The establishment seems content to live on past glories and turn a blind eye to foreign meddling and dirty money

British Prime Minister Boris Johnson claims that when it comes to Russia ‘there is no country that is more vigilant in the Western world’. Picture: Getty Images
British Prime Minister Boris Johnson claims that when it comes to Russia ‘there is no country that is more vigilant in the Western world’. Picture: Getty Images

THE face staring back at us out of the finally published Russia report is not Vladimir Putin’s, it’s ours. We knew, after all, that Russia had become a semi-authoritarian kleptocracy with a significant interest in undermining Western institutions. But what we discover in the saga of the report’s production and in its contents, is what we’ve become. We are Dorian Gray and this is our portrait.

Let’s start with the publication. The report of the intelligence and security committee was ready last October. That it was held over until this week, nine months later, was entirely the choice of British Prime Minister Boris Johnson. When asked about the delay, No 10 said there was “no set timetable” for publication and that the British government had taken “an appropriate amount of time to consider it”. In other words, had Johnson so chosen, we could have seen it last autumn.

In the US, where the implications of the Mueller report into Russian interference in the 2016 presidential election were much more serious, the report was delivered in March last year and published less than four weeks later. Four weeks versus nine months. Consider that when Johnson next tells the House, as he did on Wednesday, that when it comes to Russia, “there is no country that is more vigilant in the Western world ... It is the UK that leads the way”.

And even then publication only happened after the government had failed to get its placeman, Chris Grayling, elected as chairman of the committee. A reverse it responded to by petulantly withdrawing the whip from the man who was chosen by his peers, Julian Lewis.

Then let’s consider what is not in the report. US intelligence helped Mueller to uncover a network of Russian agents, directed from Moscow and often using social media to intervene against Hillary Clinton in 2016. When the original ISC requested to understand from British intelligence whether anything similar had happened in British votes, such as the referendums of 2014 and 2016, they were essentially told that these services hadn’t looked and therefore didn’t know.

MI5 supplied six lines of text on the subject, most of it from academic sources. This absence was parlayed by Johnson in Prime Minister’s Questions — the equivalent of the Australian parliament’s Question Time — into the fraudulent suggestion that British intelligence had looked and had found nothing. Well, it worked for his backbenchers.

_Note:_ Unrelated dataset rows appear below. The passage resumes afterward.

Estimates, from a fitted model

# ML-estimated C11 [gigapascals]
NiNb2: 278
Ga0.8Co6.32W0.8096Mo0.0704: 274
EuHO: 116
Pr2Te2Se: 94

So it has taken nine months to discover that we don’t know something that our allies, the Americans, certainly thought they needed to know. And we didn’t know it because we didn’t ask. Explanations for this lack of curiosity have varied from pleading lack of resources to the allegation of political interference. Neither convinces me, for reasons I’ll come on to.

There was quite a lot of other stuff in the report. We allow foreign agents free rein to go around spying as long as they don’t do anything actually illegal. And it turns out that the Official Secrets Act is “not fit for purpose” and hasn’t been for well over a decade. And guess what? Countries like the US and Australia already had systems in place to deal with some of this. But not the most vigilant country in the world.

Russian President Vladimir Putin. Picture: AFP
Russian President Vladimir Putin. Picture: AFP

And then there is the question of Russian financial influence. We’ve known for years that dodgy Russian money was pouring into London, and that it was the city du choix for any oligarch to wash their money in. In 2008, under Labour, we thanked such people for their confidence in our banking and legal systems by creating the Tier 1 investor visa for rich individuals. If you invested £1m or more in qualifying UK investments — a figure that’s risen to £2m ($3.56m) — you could sail over the queue and live in Britain. After five years you can apply for indefinite leave to remain and then citizenship. Or, if you invest £5m, that can be just three years, and if it’s £10m, just two years. And maybe a bench named after you in the House of Commons. Bring me your plundering plutocrats, yearning to be tax-free.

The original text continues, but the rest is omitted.